Next, the Hitachi H8 version. In this version, R0=CRC, R1^data, R2=Len. R3 is a temp. The H8 is interesting, because it was part of a 1990s generation of Microcontrollers designed for high-level languages like 'C'. Hitachi claimed it was RISC, though it isn't due to the excessive number of instruction formats and addressing modes. It's more like a 16-bit micro-controller version of the 68000 or pdp-11. The performance looks decent at 57 ø-clock cycles, but it isn't really that great because a ø-clock cycle is half the XTAL clock frequency, making it 114 XTAL oscillations per CRC byte.

Crc16_H8:
push r3
Crc16_H8Loop: ;start by pretending to swap.
mov.b @r1+,r3h ;get the next byte.
xor.b r3h,r0h ;
mov.b r0h,r3h ;need a copy.
shlr r3h
shlr r3h
shlr r3h
shlr r3h ; >>4
xor.b r3h,r0h ;
mov.b r0h,r3h ;copy again.
shll r3h
shll r3h
shll r3h
shll r3h ; <<4
xor.b r3h,r0l ;Into what was the low byte.
mov.b r0l,r3h
rotr r3h
rotr r3h
rotr r3h
mov.b r3h,r3l
and.b #31,r3l
xor.b r0h,r3l
and.b #0xe0,r3h
xor.b r0l,r3h
mov.w r3,r0
subs #1,r2
bne Crc16_H8Loop
pop r3
rts

So, let's compare that with the PIC I originally coded it for, a PIC16C55. This isn't the actual code, I don't have rights to that, so I've just rewritten the equivalent algorithm, and anyway, the version I used would probably have calculated the CRC on the fly, as each byte was received. Surprisingly, the humble PIC cpu (which predates Commerical RISC CPUs by a decade), manages to implement the algorithm in 25 instructions and 25 instruction cycles per byte, which works out as 100 clocks per byte.

Crc16_Pic16C55: ;pretend we've swapped.

------------------------

Things to do:
#1 List every register to which the opening of the CRC code text assigns a role in the Hitachi H8 version, and give that role as the text writes it.
#2 State whether each of the following agrees with the CRC code text, answering yes or no and quoting the words that decide it.
(a) Hitachi described the H8 as RISC.
(b) The PIC code given is the code the author originally wrote.
(c) The H8 belonged to a generation of microcontrollers intended for high-level languages.
#3 Answer these questions from the CRC code text.
(a) How many XTAL oscillations per CRC byte does the H8 version take?
(b) To which label does the "bne" instruction refer?
(c) In how many instructions does the PIC implement the algorithm?

Extracted data:
------------------------

Calculated properties

When tetragonal Sc2TiInN (scandium titanium indium nitride) (P4/mmm, no. 123) is calculated with PBEsol+DMFT, the calculated electronic band gap is 0.0 eV.
We ran RPA@PBEsol on cubic intermetallic HfNi5 (F-43m, no. 216) (remark: doubtful: it includes the strain energy of another functional's geometry) and found that its formation energy is -0.3 eV atom⁻¹.
We ran r2SCAN on tetragonal intermetallic TaPd2 (I4/mmm, no. 139) and found that its lowest zone-center optical phonon frequency (negative if imaginary) is 126.2 1/cm.
We ran PBEsol+DMFT on trigonal LiRuF6 (lithium ruthenium fluoride) (P312, no. 149) (ε_biax = +3% in the (11-20) plane, all other strains zero) and found that its calculated electronic band gap is 1.7 eV.
When Sn3NiN (Cmcm) is calculated with PBEsol, the formation energy is 0.2 eV atom⁻¹.
We ran r2SCAN on LiAgGa2Te4 (I-4) and found that its static dielectric constant is 10.
We ran PBEsol on tetragonal Cs2K2Mg4SbAs3 (I4mm, no. 107) (-0.75% isotropic strain within the (001) plane) (remark: without LO-TO splitting) and found that its ω_max(Γ) is 310 1/cm.
When tetragonal ordered Zr0.25Ti0.75C (I4/mmm, no. 139) is calculated with SevenNet-l3i5 (machine-learned potential), the mean atomic volume is 11 Å^3/atom.
When zircon-type hafnium orthosilicate (ε_biax = +2% in the (100) plane, all other strains zero) is calculated with r2SCAN, the ΔE vs. the undeformed cell is 16.01 meV per atom and the average of the two in-plane principal stresses (tension taken as positive) is 11.32 GPa.
When cubic intermetallic ZnRh2 (Fd-3m, no. 227) is calculated with PBEsol, the mean atomic volume is 15 Å^3/atom.
We ran r2SCAN on Mg2GeO4 (Imma) (at 12 GPa) and found that its calculated Eg^dir is 4.126 eV. In experiments on Mg2GeO4 (spinel, Fd-3m), the optical gap is 5.1 eV (film, spectroscopic ellipsometry).
When Sc2InN3 (Immm) (+1% uniaxial strain along [100]) is calculated with GLLB-SC, the calculated electronic band gap is 2.8 eV.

------------------------

Problem solutions:
#1
- R0: CRC
- R1: ^data
- R2: Len
- R3: a temp

#2
(a) Yes: "Hitachi claimed it was RISC"
(b) No: "This isn't the actual code"
(c) Yes: "designed for high-level languages like 'C'"

#3
(a) 114
(b) Crc16_H8Loop
(c) 25